The consolidated entity disclosure statement will be similar to the existing note in the financial statement that outlines the subsidiaries in the group. However, there will be some differences as all subsidiaries are required to be included in the consolidated entity disclosure statement. It will include all dormant entities and entities that might otherwise be considered immaterial and therefore be excluded from the notes to the financial statements and also requires information regarding the tax residency of an entity which is not typically included in the financial statements. If your public company does not prepare consolidated financial statements, then the consolidated entity statement can be merely a statement to that effect.

There will be a replication of this information between the consolidated entity disclosure statement and the notes to the financial statements and it will not be possible to cross reference between the two to mitigate this. The information required in the notes to the financial statements is required to be included within the financial statements and the notes, in order to be in compliance with the Australian Accounting Standards (AASBs) and the International Financial Reporting Standards (IFRS). It is not possible to locate that information elsewhere and reference across to it. Similarly, the Corporations Act (2001) is explicit as to what must be included in this separate consolidated entity disclosure statement, and therefore it would not be appropriate to merely cross reference that back to the notes to the financial statements.

Directors’ responsibilities

The Director’s declaration will also be expanded to include a statement that in the directors’ opinion the consolidated entity disclosure statement is ‘true and correct’. This is a stronger statement than that required for the financial statements where directors are only required to declare that the financial statements are ‘true and fair’. Accordingly, Directors will need to ensure that they are comfortable with the information included in the statement, in particular the tax residency of each entity in the Group. For listed companies, the declaration made by the CEO and CFO will also be similarly expanded.

As the Consolidated Entity Statement is part of the annual financial report, it is also subject to audit requirements and the audit opinion will now also cover the consolidated entity disclosure statement. 

Actions to take now

Whilst this is an additional statement that needs to be prepared, in theory it should not involve significant additional work, as the Company should already have all the information required to be included in the consolidated entity disclosure statement. However, due to the fact that the directors are now signing a declaration over this information, and the auditor have to provide the opinion over it, you may find that there is increased scrutiny over the tax residency of your subsidiaries, and the need to explain and articulate their tax residencies that you have not previously had to do. 
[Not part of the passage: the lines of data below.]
DFT results

Q: What does rev-vdW-DF2//r2SCAN+rVV10 give for the reaction O-[C4H12NSi]* + Hf(NMe2)4 → O-Hf(NMe2)3* + [C4H12NSi]NMe2* (Hf(NMe2)4 = tetrakis(dimethylamido)hafnium) at a full inhibitor layer of bis(dimethylamino)dimethylsilane (bound by SiMe2(NMe2)2 + H* → SiC4H12N* + C2H7N; 2.0 per nm²), less one molecule per cell, on amorphous TiO2 with 4.1 OH per nm² (1.46 nm² cell) (remark: not checked against measurements; from a constrained structure, not a true saddle; one patch of a glass that a learned potential made; the true top may be higher)?
A: The TS energy relative to separated reactants is 0.11 eV and the activation energy from the adsorbed state is 1.70 eV.

Task: estimate the PBEsol on HSE06 geometries result for S replacing O in monoclinic hafnium oxide (space group P2₁/c) (charge -1, spin 1/2, on the O site with 3 Hf at a mean 2.08 Å, about C1 symmetry, nucleus: Hf with 6 O at 2.14 to 2.26 Å and 1 S at 2.39 Å, with the most spin) (remark: hardly checked against measurements for such a metal; the orbital term is left out, and may be large; the isotropic part lacks core polarization).
Answer: ¹⁷⁷Hf Fermi contact hyperfine interaction -4.66 MHz and ¹⁷⁷Hf dipolar HFC A_dip (A∥ = A_iso + 2A_dip) 5.59 MHz

Q: What does r2SCAN + spin-orbit coupling give for cubic Ag₂GeLi (space group Fm3̄m) (remark: not checked against measurements)?
A: The Drude plasma frequency squared, (ħω_p,D)² is 45.2 eV².

Task: estimate the r2SCAN with half a core hole result for an O atom (neighbours Ga at 1.85 Å (which has 5 O), In at 2.02 Å (6 O), In at 2.22 Å (6 O)) in amorphous oxide of In and Ga in the atomic ratio 1:1 (quenched sample no. 2, free of defects, convolved with a 1 eV broadening function, energies calibrated on the observed peak of ZnO) (remark: such values missed their lab check; a learned potential made the glass).
Answer: position of the 5th of 5 absorption peaks at the O K edge 546.1 eV

Task: estimate the CCSD(T)//PBE0-D3(BJ) result for the gas-phase reaction GeBr4 + H2O → GeBr3(OH) + HBr (remark: not checked against measurements; the barrier from the reactants' complex may be much higher).
Answer: HTS − ΣH(separated reactants) at 298 K, one step 103.0 kJ mol⁻¹

Task: estimate the HSE06-D3(BJ)//r2SCAN+rVV10 result for the reaction Hf* + PMe3(g) → Hf(PMe3)* at the added Hf atom (originally bonded to 6 F) on HfF₄(100) with one added HfF₄ unit (periodic surface cell, 1.52 nm² in area) (remark: not checked against measurements).
Answer: reaction energy of the ligand's uptake -1.60 eV

Task: estimate the r2SCAN+rVV10 result for (dimethylamino)trimethylsilane adsorbed on (0001) surface of ruthenium with all fcc hollow sites occupied by hydrogen atoms (1.01 nm² of surface per supercell).
Answer: μ_cell(after adsorption) − μ_cell(before adsorption), positive for the positive end outward 0.29 e Å, adsorption-induced work function change -0.52 eV, ZPE correction to the adsorption energy 0.00 eV and entropy change upon adsorption within the harmonic approximation, T = 250 °C, p = 1 bar -168 J/(mol K)

Task: estimate the HSE06 ΔSCF on r2SCAN+rVV10 geometries result for a C atom (in C2H7HfO2S; bonded to 3 H and O; one of 2 alike) of the adsorbed product of the step O-Hf(OMe)3* + H2S → O-Hf(OMe)2(SH)* + MeOH (earlier: Hf(OMe)4 monomer binds at O-H and loses OMe as MeOH) on SiO₂(101) (α-cristobalite, single SiOH: 4.9 nm⁻²) (coverage = 0.61/nm2) (remark: not checked against measurements; the product may have lower forms).
Answer: C 1s BE shift referenced to C with 3 H and one O as bonded neighbours in Hf(OMe)4 vapour -0.13 eV

Q: What does r2SCAN+rVV10 give for rearranged NH₂/NH-terminated amorphous Si₃N₄ after adsorption of 6.9 HCl/nm² (periodic surface cell, 1.16 nm² in area) (remark: a rebuilt layer, which a real surface needn't reach; one patch of a glass that a learned potential made)?
A: The mean Bader charge of added Cl bonded to 1 Si is -0.79 e and the d(Cl-Si), mean for added Cl bonded to 1 Si is 2.064 Å.

Task: estimate the harmonic transition-state theory on rev-vdW-DF2 result for CH₃CH₂CH₂* dissociation to CH₃CHCH₂* + H* at the (111) surface of nickel (remark: this method missed its lab check on barriers).
Answer: log10(k1/s⁻¹), forward step, T = 200 °C 12.1, log10(k1/s⁻¹), forward step, T = 300 °C 12.2, log10(k1/s⁻¹), forward step, T = 400 °C 12.3 and log10 of the backward rate constant in site⁻¹ s⁻¹ at 300 °C and unit coverages 8.0

Task: estimate the r2SCAN + Landauer transport result for the Σ51 (117)[1-10] symmetric tilt grain boundary in fcc Cu (remark: this method missed its lab check).
Answer: resistance-area product 0.123 fΩ m², mean electron reflectivity 12.2 % and Landauer conductance per unit area 0.9868 ×10¹⁵ S/m²

Q: What does HSE06 ΔSCF on r2SCAN geometries give for a F–O defect pair (F_N–O_N) in gallium nitride (GaN) (charge +1, atom: F with 3 Ga at 1.91 to 2.43 Å, part of the defect) (remark: such values missed their lab check, which had only other elements)?
A: The F 1s binding energy minus that of fluorine substituting for nitrogen in charge state +2 is -1.35 eV.

Q: What does DFT-PBEsol give for Ca-doped m-ZrO₂ (P21/c), 6.25 cat% Ca, with 3.12% compensating O vacancies (εxx = εyy = -2% referred to the polar phase's (001) plane, this phase's own lowest-energy orientation, one SQS realization, Zr₃₀Ca₂O₆₂) (remark: not checked against measurements)?
A: The calculated VBM–CBM gap (counting any defect levels) is 3.5 eV.

Task: estimate the harmonic transition-state theory on optB88-vdW//rev-vdW-DF2 result for the dissociation of adsorbed MoCl into adsorbed Mo and Cl on Mo(110) with 14.3 preadsorbed Si atoms per nm² (slab area 1.12 × 10⁻¹⁴ cm² per cell) (remark: the same calculation in rev-vdW-DF2 missed its lab check on clean surfaces' barriers; the surface itself rearranges; the barrier may be too high, as the path starts above the reactants' lowest state).
Answer: log10(k1/s⁻¹), forward step, T = 200 °C 5.1, log10(k1/s⁻¹), forward step, T = 300 °C 6.4, log10(k1/s⁻¹), forward step, T = 400 °C 7.2 and log10 of the backward rate constant in site⁻¹ s⁻¹ at 300 °C and unit coverages 8.0

Task: estimate the a mean-field microkinetic model on r2SCAN+rVV10//rev-vdW-DF2 (worse than guessing on published processes) result for thermal ALD of NiSi2 on Si-terminated NiSi2(111) from Ni(iPr-dad)2, then SiCl4, then H2 (doses: 10 Pa for 2 s then 100 Pa for 10 s then 100 Pa for 10 s, with 5 s purges, iPr-dad: 1,4-diisopropyl-1,4-diazabutadiene) (remark: this model missed its lab check; growth from the precursor alone may be false; the model has no sink for the precursor's carbon, so any that stays limits growth; no growth of NiSi2; that may be false, as this functional puts deposition too far uphill).
Answer: net Ni GPC at 100 °C 0.00 atoms/nm² and net Si GPC at 100 °C 0.00 atoms/nm²

Q: What does LAK on r2SCAN geometries give for an O atom (bonded to 1 In, 1 Ga and 1 Zn; 3.41 Å from the defect) at an O vacancy (charge 0; the missing O was bonded to 1 In, 1 Ga and 1 Zn; nearest metals Zn at 1.7 Å, Ga at 1.7 Å, In at 2.5 Å, Ga at 2.6 Å and In at 2.9 Å) in amorphous form of InGaZnO₄ (remark: such values missed their lab check; a learned potential made the glass; includes a lasting rearrangement of the glass)?
A: The ¹⁷O quadrupolar coupling constant C_Q is -2.49 MHz.

Q: What does DFT-HSE06 give for N on Ge's site in diamond-cubic Ge (space group Fd-3m) (in its lowest form at each charge)?
A: The relaxation volume at charge -1, Fermi level at the top of the valence band is -20.0 Å3, the defect relaxation volume in charge state -1 at EF = E_CBM is -28.2 Å3, the biaxial strain coefficient of the formation energy ((001) plane, tensile strain positive) in charge state -1, Fermi energy at the valence-band maximum is 117 meV/%, the dE_f/dε for uniaxial stress ∥ [110] (ε > 0 in tension, q = -1, EF = E_VBM, min. over orientations) is -9 meV/% and the maximum strain derivative of the defect formation energy over orientations, uniaxial tension along [110], charge state -1, Fermi level at the VBM is 124 meV/%.

Task: estimate the r2SCAN+rVV10 result for CoCp(CO)2 adsorbed on amorphous Al2O3 with 7.2 F per nm² (not dissociated, surface concentration 0.90E14 cm-2) (remark: one small patch, and a learned potential made the glass; the surface is metastable, as it has a lower form; a bond of the surface opens).
Answer: net QTAIM charge of the adsorbate 0.02 e and adsorption-induced change in vacuum level, ΔE_vac -0.92 eV

Q: What does rev-vdW-DF2 give for Ta(NH2)Br3 adsorbed on N-terminated ε-TaN(10-11) (remark: some starts fell apart, so it may be short-lived)?
A: The longest N-H bond length in the adsorbate is 1.03 Å.

Task: estimate the r2SCAN+rVV10 result for the reaction PH3(g) + H* → PH2* + H2(g) (exchange with a surface group; the two bonds swap partners) at a surface Si atom on H-covered Si(001)-2×1, strained by +1.5% in its plane (2.44 nm² cell).
Answer: d_P-Si (new bond, final state) 2.27 Å

Task: estimate the ωB97M-V//r2SCAN+rVV10 result for RuCpEt(CO)2 adsorbed on diamond(100)-(2×1), with one H on each dimer atom (not dissociated, surface concentration 0.99E14 cm-2) (remark: not checked against measurements).
Answer: adsorption energy, negative when adsorption is favourable -0.73 eV

Task: estimate the DFT-r2SCAN result for ZrO₂:(Lu,Ta) in the polar Pca2₁ phase, on 6.25% and 6.25% of cation sites respectively (cell and ions relaxed to zero stress, single Zr₂₈Lu₂Ta₂O₆₄ SQS cell) (remark: not checked against measurements).
Answer: a-axis lattice constant 5.284 Å, unit-cell dimension along the b axis 5.071 Å and lattice constant c 5.098 Å

Q: What does DFT-r2SCAN give for nitrogen substituting for oxygen in amorphous indium zinc oxide with In:Zn = 1:3 (charge +1, as N bonded to an O, with O bonded to Zn at 1.99 Å, In at 2.21 Å, In at 2.27 Å, and N bonded to Zn at 2.01 Å, In at 2.20 Å, In at 2.23 Å) (remark: a learned potential made the glass)?
A: The oxygen–nitrogen bond length is 1.525 Å, the highest defect-mode frequency in the harmonic, fixed-host approximation is 757 1/cm, the Bader charge q_Bader of that O is -0.92 e and the Bader charge q_Bader of that N is -0.83 e.

Task: estimate the ωB97M-V/SMD//B3LYP-D4 result for HF₂⁻-induced Si–Si bond breaking in water at a Si(OH)F-Si edge position of the H-passivated Si10 cage mimicking Si(100) (3 extra explicit H2O, [etchant] = 1 M, associative pathway) (remark: this method missed its lab check).
Answer: ΔG of the reactant complex vs. separated reactants (25 °C) 13.5 kJ mol⁻¹, relative Gibbs energy of TS1 (Si-F formation, 25 °C, separated reactants taken as zero) 25.8 kJ mol⁻¹, ΔG for forming the first intermediate, an adduct, from the separate reactants at 25 °C 4.2 kJ mol⁻¹, free energy of the second transition state (Si–Si bond breaking) with respect to the isolated reactants at 25 °C 27.0 kJ mol⁻¹, ΔG of the second intermediate vs. separated reactants (bond broken, new group bound to the center, 25 °C) 20.1 kJ mol⁻¹ and relative Gibbs energy of the third transition state (hydrogen transfer, 25 °C, separated reactants = 0) 27.7 kJ mol⁻¹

To simplify the process come year-end, we recommended that you do the following now:

  • Ensure you have a complete listing of all entities in the group including dormant entities
  • Compile clear documentation of the tax residency and other details to be disclosed of each of the entities in your group

Helpfully, the information required generally tends to be relatively stable, and therefore can principally be prepared in advance of year-end, unless there are any changes in group structure. This will minimise the amount of work that is required to prepare this whilst you are also trying to prepare the annual financial statements. 

Further Assistance

If you have further questions on the consolidated entity disclosure statement, please reach out to your local Moore Australia contact. Our Tax and business advisors are well placed to assist you in collating this information and confirming the tax residency of your subsidiaries, whilst your auditor can have discussions with you regarding what information they are going to require. 

Please note at the time of writing, the legislation has passed both houses of parliament, but is still awaiting final Royal Assent by the Governor-General, although there is no reason to believe that this process will not be completed in the next couple of weeks.